[2018] EWHC 2043 (TCC)
Lonsdale and Bresco entered into a sub-contract for electrical installation works. Bresco left the site in December 2014. Both Bresco and Lonsdale alleged wrongful termination against the other. In late October 2017, Lonsdale intimated a claim against Bresco claiming the direct costs of completing the works said to have been caused by this termination. Bresco, on the other hand, maintained that it was Lonsdale who owed Bresco money. However, on 12 March 2015, Bresco went into liquidation. On 18 June 2018, Bresco initiated an adjudication against Lonsdale in relation to a dispute under a contract for electrical installation works. Lonsdale invited the adjudicator to resign on the basis that he had no jurisdiction as a result of Bresco having become insolvent and placed into liquidation. The consequence of this, Lonsdale said, was that the relationship between the parties was now governed by the Insolvency Rules. The adjudicator declined to resign.

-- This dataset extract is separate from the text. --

{"compound": "FeNbF6", "space_group": "Fm-3m", "system": "neutral vacancy on the Nb sublattice (VNb), 32-atom cell", "method": "r2SCAN", "remark": "doubtful: the run may have ended in a false, metastable or unconverged electronic or spin state", "DOS within ~0.4 eV of E_F [states/eV per atom]": 0.273, "spin polarization near the Fermi level [%]": -99.47}
{"compound": "TiBi2", "space_group": "Fddd", "method": "r2SCAN+SOC", "calculated bandgap energy [eV]": 0.0}
{"compound": "2H-tungsten diselenide", "space_group": "P6_3/mmc", "method": "PET-OMat-S+D3(BJ) (machine-learned potential)", "cell volume per atom [Å³ per atom]": 20, "observed": "volume = 20.26 Å³/atom (diffraction)"}
{"compound": "ScHf2TaC4", "space_group": "P2/m", "system": "neutral Sc-on-Ta antisite defect (ScTa), 32-atom cell", "method": "OFR2", "DOS within ~0.4 eV of E_F [states/eV per atom]": 0.221}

Lonsdale therefore issued Part 8 proceedings which led to Mr Justice Fraser having to consider the following question:
Can a company in liquidation refer a dispute to adjudication when that dispute includes ( in whole or in part) determination of a claim for further sums said to be due to the referring party from the responding party?
In considering this question, the Judge considered the Insolvency (England and Wales) Rules 2016. Rule 14.25 of the 2016 Rules states that:
“An account must be taken of what is due from the company and the creditor to each other in respect of their mutual dealings and the sums due from the one must be set off against the sums due from the other.”
The 2016 Rules define “mutual dealings” as:
“mutual credits, mutual debts or other mutual dealings between the company and a creditor proving or claiming to prove for a debt in the winding up”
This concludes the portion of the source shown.